Friday, March 2, 2012

Hello! Hello! Can you hear me?

I believe that telephone based applications offer a huge benefit in terms of ease of use as compared with web based applications. However, many people don't even try to create applications with a telephone interface because they mistakenly believe that it is very hard to do. Now that we are on the eve of Dublin Science Hackday I decided it would be a good idea to tell people how easy it is to develop applications with a phone based interface by describing a simple application I developed myself.
 First, let me explain some of the background for why I developed the application. I used to work on the development of a computer telephony system. We were strong believers in the theory that it was important for the developers to get a good understanding of the end users' perspective of the system and so we encouraged all of the development team to use early builds of the system as much as possible.
Some of the Headphones I Use.
To be totally honest the experience was painful in the early days. Each time I made a call I knew there was a significant chance that the call would not be successful. Not only was there a chance that there was a bug in the latest daily build of the client which I had installed on my machine or in the server code which was also updated regularly, there was also a very significant chance that there would be some problem with the volume settings on my headset. Most headsets have hardware volume controls and/or mute options on the headset and these controls might not be set properly to interact with the volume settings on my laptop's operating system - and because I carried my headsets around in a bag with other hardware they frequently suffered physical damage.
Because of all of these potential problems I often spend the first few minutes of a telephone meeting shouting "Hello! Hello! can you hear me?". If I was speaking to another team member I could expect them to be understanding of this wasted time and/or poor audio quality while I tested several headsets to find which was working best. However, when I was making an important call to someone I wanted to impress, I needed some way to be totally confident that all aspects of my telephony setup were working correctly.
Anyone who uses Skype is probably familiar with the "echo123" virtual user. This is a virtual Skype account that anyone can call and be answered by a pleasant sounding lady who will listen to what you say and then repeat it back to you as it sounds to her. I decided to hack together something similar that could be used with any telephony system. After a bit of searching on the internet I found the voxeo developers site which offeres excellent free resources to anyone wanting to develop voice based applications. Voxeo make their money from providing commercial grade voice response systems to mission critical systems, but in order to convince people how easy it is to develop a user friendly voice interface to their system they give developers free access to their powerful web based development environment and they will even host your application on their test servers so that you can test it out in action.
Voxeo support a number of programming languages including the industry standard VoiceXML. Developing a VoiceXML server is very complex, but the good news is that since Voxeo have done that you don't have to. Developing a voiceXML application is very easy (there are excellent tutorials on the Voxeo site to get your started). I was able to develop my application in under 30 lines of easy to write/understand XML. You can get the full source code here.
The way VoiceXML works is that you specify prompts for the system to play and then you listen for the user to say something (or type a DTMF tone on their keypad). You specify in XML what should be done with the response. You can see I have only one
statement and I use the text to speech function to generate the prompt (it is also possible to record the prompts for a more natural sounding interface).
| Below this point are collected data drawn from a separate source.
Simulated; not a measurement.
{"formula": "CuRhS2", "space_group": "R-3m", "property": "elastic stiffness", "method": {"name": "r²SCAN, from the stresses under strains of about 1% with the atoms relaxed, at 0 K", "program": "dft", "known_error": "In our tests of r²SCAN on semiconductors and insulators without moments, the bulk modulus was typically 6% from the measured one (167 crystals), and the shear modulus 4%, mostly too high (57)."}, "notes": ["The constants are the independent ones, in Voigt's notation, with x along a and y in the plane of a and b.", "The first three moduli are a polycrystal's, as Hill's means of Reuss's and Voigt's bounds, and they give the sound speeds and the Debye temperature. The hydrostatic bulk modulus is a single crystal's, in the limit of zero pressure. The minimum conductivity is Cahill's estimate of what vibrations alone would carry in the same solid fully disordered, at high temperature, and isn't the crystal's.", "An elastically stable crystal can still have unstable vibrations.", "The remaining notes are on the crystal's structure and ground state.", "r²SCAN puts Cu's and Ag's filled d levels too high, so such a compound's gap is typically 0.6 to 1.1 eV too narrow, and can close."], "caution": "Some of these results are doubtful; see the notes after them.", "values": {"bulk_modulus_GPa": 110, "shear_modulus_GPa": 29.0, "young_modulus_GPa": 79.9, "poisson_ratio": 0.38, "elastically_stable": true, "elastic_constants_GPa": {"C11": 148, "C12": 59.8, "C13": 85.4, "C33": 296, "C44": 11.0, "C14": -1.2}, "density_g_per_cm3": 5.27, "hydrostatic_bulk_modulus_GPa": 102, "bulk_modulus_bounds_GPa": [102, 117], "shear_modulus_bounds_GPa": [20.6, 37.3], "universal_anisotropy_index": 4.2, "bulk_over_shear_modulus": 3.79, "young_moduli_along_x_y_z_GPa": [113, 113, 226], "linear_compressibilities_along_x_y_z_per_TPa": [4.5, 4.5, 0.78], "longitudinal_sound_speed_km_per_s": 5.3, "transverse_sound_speed_km_per_s": 2.34, "mean_sound_speed_km_per_s": 2.65, "debye_temperature_K": 300, "minimum_lattice_thermal_conductivity_W_per_m_K": 0.8}, "structure": {"cell": {"a": 3.55, "c": 19.954}, "sites": [["Cu", "3a", 0, 0, 0], ["Rh", "3b", 0, 0, 0.5], ["S", "6c", 0, 0, 0.1068]], "relaxed_in": "r²SCAN", "starting_structure": "a calculated one from the Alexandria database"}, "ground_state": {"method": "r²SCAN", "program": "dft", "energy_above_hull_meV_per_atom": 47, "magnetic_order": "none"}, "notes_on_the_results": {"notes": ["The crystal is so anisotropic that its polycrystal's shear modulus, and what follows from that, is only a rough guide."]}, "run_times": {"this_property": ["r²SCAN relaxation in a fixed cell for the elastic constants, 5 runs (4 atoms, 256 k-points): from 6 s (1 step) to 9 s (3 steps) on 4 vCPUs (AMD EPYC), summing to 40 s."]}}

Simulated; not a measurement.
{"formula": "CaGeN2", "space_group": "I-42d", "property": "band gap", "method": {"name": "HSE06, without phonons or spin–orbit coupling, but for the values that name the coupling", "program": "dft"}, "values": {"band_gap_eV": 4.03, "gap_type": "direct", "valence_top_at": "Γ", "conduction_bottom_at": "Γ", "least_direct_gap_eV": 4.03, "band_gap_with_spin_orbit_eV": 4.03}, "structure": {"cell": {"a": 5.419, "c": 7.158}, "sites": [["Ca", "4a", 0, 0, 0], ["Ge", "4b", 0, 0, 0.5], ["N", "8d", 0.3295, 0.25, 0.125]], "relaxed_in": "r²SCAN", "starting_structure": "a calculated one from the Materials Project"}, "ground_state": {"method": "r²SCAN", "program": "dft", "energy_above_hull_meV_per_atom": 0, "band_gap_eV": 3.35, "magnetic_order": "none"}, "notes_on_the_results": {"notes": ["Spin–orbit coupling doesn't change the gap in r²SCAN on this structure, and so is taken not to change HSE06's."], "on_the_method": {"known_error": "In our tests on crystals other than halides to which it gave 4 to 6 eV, HSE06 missed 14 measured band gaps by 0.4 eV on average, nearly always too narrow, and 28 edges of absorption by as much, either way."}}, "run_times": {"this_property": ["HSE06 single point with band energies (8 atoms, 75 k-points, bands at 1 k-point): 17 s on 16 vCPUs (AMD EPYC).", "r²SCAN+SOC single point with band energies (8 atoms, 5×5×5 k-mesh, with a search for the band edges): 10 s on 16 vCPUs (AMD EPYC).", "Together these used 7.2 vCPU-minutes.", "Of these, the runs added for a study of the band edges with spin–orbit coupling used 2.7 vCPU-minutes."]}}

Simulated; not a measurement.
{"formula": "MnPd3Pt2", "space_group": "Cmmm", "property": "electric field gradients and quadrupole couplings", "method": {"name": "r²SCAN", "program": "our DFT code", "known_error": "In our tests on 74 crystals, none a known magnet or with a U, 83 quadrupole couplings lay typically 10% from the measured ones, but small ones can be far off, and in four salts with nearly degenerate d orbitals Fe's Mössbauer splittings were mostly 1.6 to 3 times too large."}, "notes": ["The gradients are for atoms at rest. Vzz is the tensor's principal value of largest size. A coupling is the size of eQVzz/h, for the isotope's tabulated quadrupole moment Q (Stone, IAEA, INDC(NDS)-0833, 2021). A site's number counts its element's sites in the structure's order. The gradients are calculated with harder PAW data than usual, which can change the gradients at elements other than Pt by about a tenth.", "Spin–orbit coupling is left out, which can move the gradients at and beside Pt. In our tests it moved some heavy elements' by next to nothing, and Bi's in Bi₂Se₃ by over half.", "The gradients are those of the magnetic state, whose order, uneven filling of the orbitals or slight distortion can give a site a gradient or an asymmetry that the structure's symmetry forbids. Where it makes a site's atoms differ, the largest is given. An NQR line leaves out the hyperfine field of that order, which would split it.", "The remaining notes are on the crystal's structure and ground state.", "r²SCAN can give a metal moments that are too large, or that the real one lacks, and can choose the wrong order."], "caution": "Some of these results are doubtful; see the notes after them.", "values": {"sites": {"Mn": {"Vzz_1e21_V_per_m2": -0.59, "asymmetry": 0.72, "isotope": "55Mn", "quadrupole_coupling_size_MHz": 4.73, "highest_NQR_line_MHz": 1.31}, "Pd1": {"Vzz_1e21_V_per_m2": 2.3, "asymmetry": 0.37, "isotope": "105Pd", "quadrupole_coupling_size_MHz": 36.7, "highest_NQR_line_MHz": 10.7}, "Pd2": {"Vzz_1e21_V_per_m2": 1.02, "asymmetry": 0.57, "isotope": "105Pd", "quadrupole_coupling_size_MHz": 16.3, "highest_NQR_line_MHz": 4.64}}}, "structure": {"cell": {"a": 3.877, "b": 11.767, "c": 3.924}, "sites": [["Mn", "2a", 0, 0, 0], ["Pd", "2c", 0.5, 0, 0.5], ["Pd", "4i", 0, 0.3365, 0], ["Pt", "4j", 0, 0.1659, 0.5]], "relaxed_in": "r²SCAN", "starting_structure": "a guess, made by putting other elements into another crystal's structure, and relaxing or resizing it with learned potentials"}, "ground_state": {"method": "r²SCAN", "program": "our DFT code", "energy_above_hull_meV_per_atom": 8, "magnetic_order": "antiferromagnetic"}, "notes_on_the_results": {"notes": ["At Pt, a coarser mesh of k-points changes the gradient by 7%.", "By Löwdin's projections, Pt's d orbitals hold 9.05 electrons, and dxy + dx²−y² − (dxz + dyz)/2 − dz² is +0.07, with z along the axis of Vzz. These counts move charge from anions to cations, so they compare only between sites with like neighbours, and to about 0.03 electron. A positive imbalance makes Vzz more positive, but uneven p orbitals, which aren't counted, often outweigh it.", "The gradient at Pd1, Pd2 and Pt is what is left of large parts that cancel. In our repeats of gradients over 0.3 × 10²¹ V/m² that passed our other checks, our DFT code's and VASP's sizes differed by over a quarter at 3 of 36 sites of Pd and 12 of 55 of Pt.", "At Mn, Pd1 and Pd2, a coarser mesh of k-points may change the gradient by up to a quarter, or by 0.04 × 10²¹ V/m² where it is small.", "Where the asymmetry is near 1, Vzz's sign and axis say little."]}, "run_times": {"this_property": ["Our DFT code, r²SCAN single point with electric field gradients, 2 runs (12 atoms, spin-polarised, 800 eV cutoff): 44 s (486 k-points) and 80 s (1,056 k-points) on 16 vCPUs (AMD EPYC).", "Our DFT code, r²SCAN single point (12 atoms, 486 k-points, spin-polarised): 37 s on 16 vCPUs (AMD EPYC).", "Together these used 43 vCPU-minutes."]}}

The only complex line in my code is the one that reads
record name="R_1" beep="true" dtmfterm="true" maxtime="10s" finalsilence="1s" silence="3s
Translated into English this tag means:
  • Record what you hear in a file named R_1.wav
  • If you hear a DTMF tone, stop recording
  • Listen for a maximum of 10 seconds
  • If you hear nothing give up after 3 seconds
  • If you hear something then terminate when the speaker leaves a gap of 1 second or more
The rest of the application is just instructions to play back the recording to the user (or play an error message if we didn't hear anything). It then loops back to the start so that it gives me time to adjust my headset and see if it sounds any clearer.
Obviously real world applications could get more complex and if you try to recognize  what the user is saying it can get things hilariously wrong when the caller is not a native speaker. But the general idea is not too hard to master. In any case we only need to distinguish between when we hear something so that the "filled" tag applies, or when we hear nothing and the "noinput" tag applies.
If you want to try out the application you can call +1(617)963-0648  to get the version with this source code, or if you prefer the sound of my voice you can call +1(617)500-5332 to hear a slightly modified version where the prompts use a recording of my voice.


  1. Interesting. I used Twilio at the IDEO Makeathon recently - sounds like it has a similar API and approach.

  2. I never heard of Twilio before, but it does indeed seem to provide similar functionality to Voxeo. I also like the way you can browse apps on their web site by different dimensions.